- **Selected passage**
= Beginning of Section =
I also explained the issue that Arkansas-based Centennial Bank was suing both Evander Kane and the Sharks. They claim that they owe over US$8M, containing principal, interest and bank costs after both Kane and the team stopped making payments in 2019. Until then, the Sharks had been deducting loan payments from the salary they would otherwise be paying him under the Evander Kane contract. This was Centennial Bank’s only source of repayment.
According to Centennial Bank’s case, the Sharks were anticipated to make continual regular monthly distributions to the bank by subtracting funds from Kane’s wages till the total owing was fully repaid. In its claim, Centennial insists that it was Evander Kane that had in fact got the Sharks to stop payments on the loan from the Evander Kane contract with the San Jose Sharks.
Before discussing the current twist in his bankruptcy, let’s go over a few basic details.
What Is a voluntary bankruptcy?
A voluntary bankruptcy in the US and in Canada is the same concept. The process is just a little different. In the United States, in a voluntary bankruptcy, the insolvent debtor brings a bankruptcy petition before the U.S. Bankruptcy Court to declare bankruptcy because they are insolvent and cannot afford to pay their debts in full as they come due.
In Canada, the reason for filing a voluntary bankruptcy is the same. The insolvent debtor meets with a licensed insolvency trustee and files an assignment in bankruptcy. The licensed insolvency trustee then administers the Canadian bankruptcy process under the Bankruptcy and Insolvency Act (Canada).
Evander Kane filed for voluntary bankruptcy, notwithstanding the Evander Kane contract pays him millions of dollars.
What Is an Involuntary Bankruptcy?
Involuntary bankruptcy is a legal action that creditors bring against an insolvent individual or company that will force the insolvent debtor right into bankruptcy. In Canada, the requirement to bring a Bankruptcy Application by any creditor, or group of creditors is to prove that:
- they are owed at least $1,000; and
- that the debtor has committed one or more acts of bankruptcy in the preceding 12 months.
If the Bankruptcy Application is successful, the Court will issue a Bankruptcy Order and the insolvent debtor will officially be bankrupt.
The Evander Kane contract
It has been reported that until now, Evander Kane has earned $52.9 million over his 11-year span in the NHL. In his bankruptcy declaration, Kane stated that in each of the last 3 years the San Jose Sharks Evander Kane contract paid him:
Year US$ wage
January 1 to December 31, 2018 $6,000,000.
January 1 to December 31, 2019 $7,000,000.
January 1 to December 31, 2020 $7,000,000.
The current Evander Kane contract was originally a seven-year contract. This is a seven-year, $49 million deal. The contract had a signing bonus of $12 million and an average annual salary of $7 million. His current season salary is said to be $3 million. Evander Kane becomes a free agent at the end of his current contract in 2025. All figures are in US dollars of course. Right now in the NHL’s 2020-21 season, Evander Kane is the Sharks’ second-leading scorer
That is unless the Evander Kane contract is repudiated by him through his bankruptcy. I highly doubt he would do that, but why would he even think of it you ask? Just to add more pressure, the San Jose Sharks inform bankruptcy court of potential contract termination. This is seen as just a technical move. They are advising the bankruptcy court that it is a possibility. I highly doubt there will be an Evander Kane contract termination in bankruptcy.
= End of Section =
- **Task**
Using the passage on the Evander Kane contract and bankruptcy, explain in one or two sentences why an insolvent debtor in the United States brings a voluntary bankruptcy petition before the U.S. Bankruptcy Court.

- **Recorded data**
= Beginning of Section =
Simulation summary

GLLB-SC run on LiCuGa2Se2S2 in C2, +1.2% biaxial strain in the (010) plane finished: calculated smallest direct gap = 2.654 eV
DFT (PBEsol) run on Ag6Au2TeSe3 in R3 finished: bulk modulus = 66 GPa
MACE-MPA-0 (machine-learned potential) run on Mg3Zn3S2Se2Te2 in C2, no. 5 finished: volume = 26.3 Å³ per atom
PET-OMat-S (machine-learned potential) run on LiIn2AsS2 in I-4m2, no. 119 finished: bulk modulus = 39 GPa
N12 run on chalcopyrite CuInSe2 in I-42d, +2.4% biaxial strain in the (110) plane finished: energy relative to the unstrained cell = 8.187 meV/atom, mean in-plane stress, positive in tension = 2.352 GPa
DFT (r2SCAN) run on SrCaMgPBi in Cmc2_1, no. 36 (remark: doubtful) finished: mean electronic relative permittivity = 8.638, long-wavelength refractive index (mean over directions) = 2.939
r2SCANh+SOC run on Ag3AsS4 in Pmn2_1, no. 31 finished: calculated smallest direct gap = 1.552 eV
OFR2 run on L12 FePd3, biaxially strained by +4.5% in the (110) plane, cell otherwise fixed finished: density of states within about 0.2 eV of the Fermi level = 0.848 states/eV per atom, mean Fermi velocity = 3.114 10⁵ m/s, spin polarisation near the Fermi level = -47.71 %, largest spin moment on one atom = 3.385 μB, energy relative to the unstrained cell = 67.71 meV/atom, mean in-plane stress, positive in tension = 15.44 GPa [measured: unstrained FePd3 (AuCu3 type, Pm-3m): ordered moment 2.73 μB (for Fe, literature value, atomic order possibly incomplete)]
DFT (PBEsol) run on IrCu3 in Pmm2, no. 25 finished: longitudinal speed of sound in a polycrystal = 4.725 km/s, transverse speed of sound in a polycrystal = 2.115 km/s, elastic Debye temperature = 308.5 K
r2SCAN+SOC run on V2Au in C2/m, no. 12, ε_[001] = -2.4%, uniaxial finished: volume = 14.5 Å³ per atom
hybrid DFT (HSE06) run on ordered Cs0.5K0.5NaTe in P4mm, no. 99, under biaxial strain of +2.4% in the (110) plane finished: strain normal to the (110) plane = -1.615 %
mBEEF run on Zr2NiSi2 in P4/mbm, no. 127 finished: formation energy = -0.80 eV per atom
hybrid DFT (HSE06) run on ScTaAg8 in P4/m, no. 83 finished: density of states within about 0.2 eV of the Fermi level = 0.265 states/eV per atom, shear modulus (Hill average) = 41.21 GPa, Young's modulus (Hill average) = 109.7 GPa, elastic constant C11 = 145.6 GPa, elastic constant C12 = 75.24 GPa, elastic constant C13 = 99.60 GPa
DFT (PBEsol) run on LaNi3Cu2 in P6/mmm, no. 191, biaxially strained by +2.4% in the (0001) plane, cell otherwise fixed finished: calculated band gap = 0.00 eV [measured: unstrained LaNi3Cu2 (Haucke compound, P6/mmm): band gap 0 eV (a metal, no gap)]
DFT (PBEsol) run on Cs2GaF5 in P4/mmm (remark: without LO-TO splitting) finished: highest zone-center phonon frequency = 492 cm⁻¹
r2SCAN+rVV10 run on KBrCl2 in R-3m, no. 166, +4.5% [1-100]/[0001] shear strain finished: calculated smallest direct gap = 2.872 eV
hybrid DFT (HSE06) run on beta-cristobalite-type GeO2 in I-42d, no. 122, ε_[001] = +2.4%, uniaxial finished: volume = 16.6 Å³ per atom [measured: unstrained GeO2 (P42/mnm): volume 9.26 Å³/atom (diffraction)]
DFT (PBEsol) run on Ca3Cu2Zn2P4 in P-3m1, no. 164 finished: lowest optical phonon at the zone centre (negative if imaginary) = 59.44 cm⁻¹
DFT-LDA run on MoAlO4 in Cmmm, no. 65 finished: density of states within about 0.2 eV of the Fermi level = 0.225 states/eV per atom
HSE06+D3(BJ) run on In3GaSe3S in R3m, at 3 GPa finished: calculated smallest direct gap = 1.367 eV
SOGGA11 run on ordered Cd0.2Hg0.6Zn0.2Se in Imm2, no. 44, pressurized to 2 GPa (remark: without LO-TO splitting) finished: highest zone-center phonon frequency = 201 cm⁻¹
HISS+SOC run on CsSiTe3 in P-1 finished: calculated band gap = 2.01 eV
r2SCAN+D3(BJ) run on Th3Te3H3IBr2 in Cm (remark: without LO-TO splitting) finished: highest zone-center phonon frequency = 1022 cm⁻¹
DFT (PBEsol) run on TiTaW2 in F-43m finished: volume = 16.0 Å³ per atom
DFT (PBEsol) run on Tl3IBr2 in Immm, no. 71 finished: bulk modulus = 20 GPa
DFT-LDA run on Al6TeSe5 in C2/m, no. 12 finished: volume = 20.2 Å³ per atom
CHGNet 0.3.0 (machine-learned potential) run on MnAlF5 in Immm, +0.8% biaxial strain in the (100) plane finished: lowest optical phonon at the zone centre (negative if imaginary) = -27.35 cm⁻¹
DFT (PBEsol) run on CoPd8 in I4/mmm, no. 139 finished: bulk modulus = 205 GPa
MGGAC run on SnTe in Pnma finished: calculated smallest direct gap = 1.004 eV [measured: SnTe (Fm-3m): band gap 0.2 eV]
DFT (r2SCAN) run on Li2SiTeO6 in R3 finished: formation energy = -2.05 eV per atom
DFT (r2SCAN) run on Ag2AlBSe4 in I-4, no. 82 finished: volume = 21.8 Å³ per atom
DFT (r2SCAN) run on TaPt in Pmma (remark: doubtful: the average over energy may be far from the value at the Fermi level itself, and can even change the other way) finished: density of states within about 0.2 eV of the Fermi level = 0.772 states/eV per atom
= End of Section =
- **Exercise solution**
The debtor brings the petition to declare bankruptcy because they are insolvent and cannot afford to pay their debts in full as they come due.